PART I.  INFORMATION REQUIRED IN THE SECTION 10(a) PROSPECTUS

Item 1.  PLAN INFORMATION

     The documents containing the information specified in Part I of this 
Registration Statement will be sent or given to employees as specified by 
Rule 428(b)(1) of the Securities Act of 1933, as amended (the "Securities 
Act").  Such documents are not required to be and are not filed with the 
Securities and Exchange Commission (the "Commission") either as part of this 
Registration Statement or as prospectuses or prospectus supplements pursuant 
to Rule 424.  These documents and the documents incorporated by reference in 
this Registration Statement pursuant to Item 3 of Part II of this Form S-8, 
taken together, constitute a prospectus that meets the requirements of 
Section 10(a) of the Securities Act.

Item 2.  REGISTRANT INFORMATION AND EMPLOYEE PLAN ANNUAL INFORMATION

     Upon written or oral request, any of the documents incorporated by 
reference in Item 3 of Part II of this Registration Statement (which 
documents are incorporated by reference in this Section 10(a) Prospectus), 
other documents required to be delivered to eligible employees pursuant to 
Rule 428(b) or additional information about the Labor Ready, Inc. 401(k) Plan 
and its administrators are available without charge by contacting:
                                           
                          Ralph E. Peterson
                      Chief Operating Officer
                          Labor Ready, Inc.
                      1016 South 28th Street
                         Tacoma, WA 98409
                         1-800-991-4991
                                           
PART II.  INFORMATION REQUIRED IN THE REGISTRATION STATEMENT

Item 3.  INCORPORATION OF DOCUMENTS BY REFERENCE

     The following documents heretofore filed with the Commission by Labor 
Ready, Inc. (the "Company") are incorporated herein by reference:

     (a)  The Company's Annual Report on Form 10-K for the year ended 
December 31, 1996.

     (b)  All other reports filed pursuant to Section 13(a) or 15(d) of the 
Securities Exchange Act of 1934, as amended (the "Exchange Act") since 
December 31, 1996.  

     (c)  The description of the Common Stock is contained in the Company's 
Registration Statement on Form 10 filed pursuant to Section 12 of the 
Exchange Act, as updated by the description of the Common Stock that is 
contained in the prospectus dated June 12, 1996 (the "Prospectus") with 
respect to shares of the Company's Common Stock, having no par value per 
share, including any amendment or report filed for the purpose of updating 
such description.  



     All documents filed by the Company pursuant to Sections 13(a), 13(c), 14 
or 15(d) of the Exchange Act after the date of this Registration Statement 
and prior to the filing of a post-effective amendment which indicates that 
all securities offered hereby have been sold or which deregisters all 
securities then remaining unsold are deemed to be incorporated by reference 
into this Registration Statement and to be a part hereof from the respective 
dates of filing of such documents (such documents, and the documents 
enumerated above, being hereinafter referred to as "Incorporated Documents").
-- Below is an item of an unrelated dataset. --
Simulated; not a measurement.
{"film": "amorphous InGaZnO₄ (cooled at 270 K/ps)", "defect": "an oxygen vacancy", "method": "Plane-wave PAW DFT in VASP 6.6.1, with the potentials In_d, Ga_d_GW, Zn, O and H, at 450 eV, in a periodic amorphous cell of about 72 metal atoms, made self-consistent at the one k-point (¼, ¼, ¼). Each run begins with a rough one in PBEsol, which in a charged cell gives a BRMIX warning, as it starts from neutral atoms. Every run is a single point at a structure that r²SCAN relaxed in our DFT code, in a cell that a learned potential had quenched. A defect's structure is a minimum from a search about one site. It needn't be the lowest there, nor its charge the stable one. The cell has one defect for about 100 O, and a uniform background cancels any charge. Its O are matched to the perfect film's by the least movement, which also names any vacant site, and a distance from the defect is from the nearest of that site and its H. The O K edge is the absorption of X-rays by one O's 1s electron, in the dipole approximation, as the mean of three polarisations. The cell is made self-consistent, without spin, with a whole 1s electron or half of one taken from that O and from the cell, in the meta-GGA r²SCAN or LAK. With that density held, the empty levels are found at four special k-points. A line's energy is its level, plus the cost in total energy of the whole hole in the same functional, plus one constant for each method, which puts crystalline ZnO's highest peak at 537.6 eV, the median of seven published spectra, which span 1.1 eV. Lines are Gaussians, 1 eV wide at half height, and there are no vibrations or excitations of a second electron. Everything is for 528 to 548 eV. The edge is where the cross-section first reaches 0.25 Mb, the mean energy is weighted by it, and a peak is a maximum that stands out by 3% of the highest. An initial-state shift is the depth of r²SCAN's 1s level with no hole, less the mean in the perfect cell. For that, the levels of the half of the atoms that lie furthest from the defect are aligned with the perfect cell's. The O is the hydroxyl's, or at a vacancy the one within 4 Å whose level the vacancy changes most, up or down. It's compared with the O at the same site of the perfect film. A film's spectrum would be the mean over all its O. In, Ga and Zn count as bonded to O within 2.65, 2.35 and 2.5 Å, and to H within 2.45, 2.2 and 2.25, and H to O within 1.3.", "film's_making": "The film is modelled by 8 cubic, periodic and stoichiometric cells of 168 atoms, with no surface and no hydrogen of their own. A learned potential cooled each from a melt, at 270 K/ps from 1,900 to 700 K, at no pressure. r²SCAN relaxed the cells to zero pressure, though a cube keeps a shear stress of about 1 GPa, and aged them: it put a vacancy (neutral, and +2) or a proton at each O, or a hydride beside each metal atom, relaxed, undid that and relaxed again, and kept any form that was over 0.04 eV lower with no O–O or metal–metal bond. A wider search can still find lower ones. A sputtered or ALD film isn't made so, and its structure may differ.", "known_errors": "At three sites in r²SCAN with a whole hole, a 3×3×3 mesh in place of the four k-points changed the cross-section by 1% on average, and moved the edge and peaks by at most 0.1 eV, though a faint peak can come or go. No larger cell was tried, and no second code has repeated a spectrum.", "lab_check": "Six measured peaks of crystalline β-Ga₂O₃, In₂O₃ and Mg(OH)₂ were compared with our nearest ones. On the scale that we had fixed beforehand, from the highest peaks of ZnO and MgO, r²SCAN's with a whole hole were 1.0 eV off on average, or 30% of the peaks' spacing, which misses our bar of 15%. That matched different peaks of MgO, so after seeing the spectra we set the scale here on ZnO alone. On it the miss is 0.5 eV (15%) with a whole hole in either functional, which is no fresh test. Half a hole does as well on the oxides, but gives no separate first peak in the hydroxide. The heights weren't checked, and we found no measured spectrum of a film like these or of a defect.", "series": "O K edges: oxygen vacancies in amorphous InGaZnO₄ (cooled at 270 K/ps)", "cell": {"name": "cell 3, site 121", "atoms_with_no_defect": "In24 Ga24 Zn24 O96", "side_Å": 13.01, "film's_density_g/cm³": 5.75}, "charge": "0", "metals_about_the_vacant_site_in_the_perfect_film": "In2Zn2", "atoms_within_4_Å_of_the_defect_or_described_below,_by_their_numbers_in_this_cell,_xyz_in_Å": "the vacant site: 0.00 0.00 0.00; Zn 55: -0.56 -0.09 1.55; In 2: -0.19 -1.67 -0.93; In 14: 2.07 0.32 0.07; Zn 60: -2.38 0.80 -0.54; O 129: -2.01 -0.76 -1.57; O 86: 1.90 -1.06 -1.68; O 109: -2.21 1.13 1.40; O 142: 1.75 2.25 0.60; O 163: 2.42 -1.26 1.33; O 79: 0.75 0.82 2.86; Zn 52: 0.19 3.16 -0.25; O 136: -1.57 2.54 -1.25; O 82: -1.56 -1.30 2.86; O 137: 0.11 -3.51 -0.01; O 125: -0.06 1.19 -3.52; Ga 40: 1.23 2.63 2.54; In 4: 1.92 0.47 -3.39; O 158: 3.15 1.48 -1.85; Zn 49: 2.31 -0.51 3.17; Ga 28: -0.62 2.77 -2.80; O 97: -0.03 3.68 1.56", "about_this_form": ["The perfect film here is a lower form of the cell, to which the search for this defect led."], "O": "atom 142", "is": "the most changed O within 4 Å", "neighbours_(and_how_many_O_each_metal_has)": "Zn at 2.00 Å (4 O), In at 2.04 Å (5 O), Ga at 2.04 Å (5 O), In at 2.33 Å (5 O)", "from_the_defect_Å": 2.92, "in_the_perfect_film": "Zn at 2.00 Å (4 O), Ga at 2.01 Å (5 O), In at 2.06 Å (6 O), In at 2.26 Å (5 O)", "moved_from_there_Å": 0.12, "initial-state_shift_in_r²SCAN_eV": -0.14, "of_which_the_change_from_the_perfect_film_eV": 0.26, "absorption_in_the_perfect_film": {"cross-section_in_Mb_at_every_0.5_eV_from_528_eV": {"r²SCAN, whole hole": "0.00 0.00 0.00 0.00 0.01 0.03 0.09 0.18 0.31 0.56 0.81 0.84 0.73 0.66 0.67 0.66 0.59 0.54 0.55 0.59 0.66 0.75 0.82 0.83 0.86 0.98 0.98 0.76 0.55 0.42 0.35 0.31 0.31 0.34 0.36 0.38 0.35 0.32 0.31 0.30 0.31", "r²SCAN, half a hole": "0.00 0.00 0.00 0.01 0.03 0.07 0.14 0.20 0.34 0.59 0.83 0.83 0.69 0.70 0.74 0.70 0.65 0.61 0.60 0.65 0.73 0.79 0.80 0.80 0.98 1.27 1.35 1.08 0.75 0.55 0.45 0.41 0.41 0.43 0.47 0.46 0.41 0.38 0.36 0.36 0.37", "LAK, whole hole": "0.00 0.00 0.00 0.00 0.01 0.04 0.10 0.19 0.33 0.58 0.79 0.80 0.71 0.65 0.63 0.59 0.55 0.54 0.57 0.59 0.64 0.70 0.76 0.77 0.80 0.94 0.94 0.74 0.54 0.42 0.35 0.31 0.31 0.33 0.35 0.37 0.34 0.33 0.32 0.30 0.31"}, "peaks_in_eV_(and_Mb)": {"r²SCAN, whole hole": "533.3 (0.85), 540.7 (1.01), 545.5 (0.38)", "r²SCAN, half a hole": "533.2 (0.87), 535.0 (0.74), 540.8 (1.37), 545.1 (0.47)", "LAK, whole hole": "533.2 (0.81), 540.7 (0.97), 545.4 (0.37)"}, "edge_eV": {"r²SCAN, whole hole": 531.8, "r²SCAN, half a hole": 531.72, "LAK, whole hole": 531.75}, "mean_energy_eV": {"r²SCAN, whole hole": 538.82, "r²SCAN, half a hole": 539.09, "LAK, whole hole": 538.82}}, "absorption_with_the_defect": {"cross-section_in_Mb_at_every_0.5_eV_from_528_eV": {"r²SCAN, whole hole": "0.00 0.00 0.00 0.00 0.01 0.08 0.28 0.46 0.54 0.54 0.54 0.58 0.60 0.57 0.61 0.63 0.58 0.56 0.56 0.57 0.64 0.70 0.73 0.80 0.87 0.94 0.91 0.75 0.56 0.42 0.34 0.30 0.30 0.34 0.38 0.42 0.42 0.39 0.35 0.33 0.35", "r²SCAN, half a hole": "0.00 0.00 0.00 0.01 0.05 0.19 0.41 0.59 0.63 0.61 0.61 0.61 0.58 0.60 0.66 0.65 0.65 0.63 0.60 0.65 0.71 0.71 0.75 0.82 1.01 1.20 1.20 1.00 0.72 0.52 0.42 0.38 0.38 0.42 0.47 0.50 0.49 0.43 0.39 0.40 0.42", "LAK, whole hole": "0.00 0.00 0.00 0.00 0.01 0.11 0.30 0.46 0.53 0.51 0.52 0.57 0.59 0.57 0.59 0.57 0.54 0.55 0.57 0.58 0.63 0.65 0.68 0.75 0.81 0.89 0.87 0.72 0.55 0.42 0.34 0.30 0.30 0.33 0.37 0.41 0.41 0.39 0.35 0.33 0.35"}, "peaks_in_eV_(and_Mb)": {"r²SCAN, whole hole": "533.9 (0.60), 535.3 (0.64), 540.6 (0.94), 545.8 (0.42)", "r²SCAN, half a hole": "531.9 (0.63), 535.1 (0.67), 540.7 (1.23), 545.7 (0.51)", "LAK, whole hole": "533.8 (0.59), 535.1 (0.59), 540.7 (0.90), 545.9 (0.41)"}, "edge_eV": {"r²SCAN, whole hole": 530.94, "r²SCAN, half a hole": 530.65, "LAK, whole hole": 530.87}, "mean_energy_eV": {"r²SCAN, whole hole": 538.85, "r²SCAN, half a hole": 538.94, "LAK, whole hole": 538.85}}, "change_from_the_perfect_film_eV": {"edge": {"r²SCAN, whole hole": -0.86, "r²SCAN, half a hole": -1.07, "LAK, whole hole": -0.88}, "mean energy": {"r²SCAN, whole hole": 0.03, "r²SCAN, half a hole": -0.16, "LAK, whole hole": 0.03}}, "run_times": ["r²SCAN ground state, with core levels and field gradients, in VASP, 2 runs (167 to 168 atoms): 561 to 572 s each on 16 vCPUs (Intel Xeon).", "r²SCAN single point with a core hole, and its absorption at that density, in VASP, 2 runs (167 to 168 atoms): 1,457 to 2,743 s each on 16 vCPUs (AMD EPYC, Intel Xeon).", "r²SCAN single point with half a core hole, and its absorption at that density, in VASP, 2 runs (167 to 168 atoms): 2,181 to 3,256 s each on 16 vCPUs (AMD EPYC).", "LAK single point with a core hole, and its absorption at that density, in VASP, 2 runs (167 to 168 atoms): 1,527 to 2,745 s each on 16 vCPUs (Intel Xeon).", "LAK ground state, with core levels and field gradients, in VASP, 2 runs (167 to 168 atoms): 693 to 925 s each on 16 vCPUs (AMD EPYC)."]}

     Any statement contained in an Incorporated Document shall be deemed to 
be modified or superseded for purposes of this Registration Statement to the 
extent that a statement contained herein or in any other subsequently filed 
Incorporated Document modifies or supersedes such statement.  Any such 
statement so modified or superseded shall not be deemed, except as so 
modified or superseded, to constitute a part of this Registration Statement.

Item 4.  DESCRIPTION OF SECURITIES

         Not applicable.

Item 5.  INTERESTS OF NAMED EXPERTS AND COUNSEL

     Legal matters in connection with the securities registered hereby were 
passed upon by Preston Gates & Ellis LLP, Seattle, Washington.  As of 
September 8, 1997, attorneys who are partners or employed by such firm 
beneficially own approximately 4,571 shares of Common Stock of the Company.

Item 6.  INDEMNIFICATION OF DIRECTORS AND OFFICERS

     Chapters 23B.08.510 and .570 of the Washington Business Corporation Act 
(the "Act") authorizes Washington corporations to indemnify their officers 
and directors under certain circumstances against expenses and liabilities 
incurred in legal proceedings involving such persons because of their being 
or having been an officer or director.  The Company's Articles of 
Incorporation and Bylaws require indemnification of the Company's officers 
and directors to the fullest extent permitted by Washington law.  The Company 
also maintains directors' and officers' liability insurance.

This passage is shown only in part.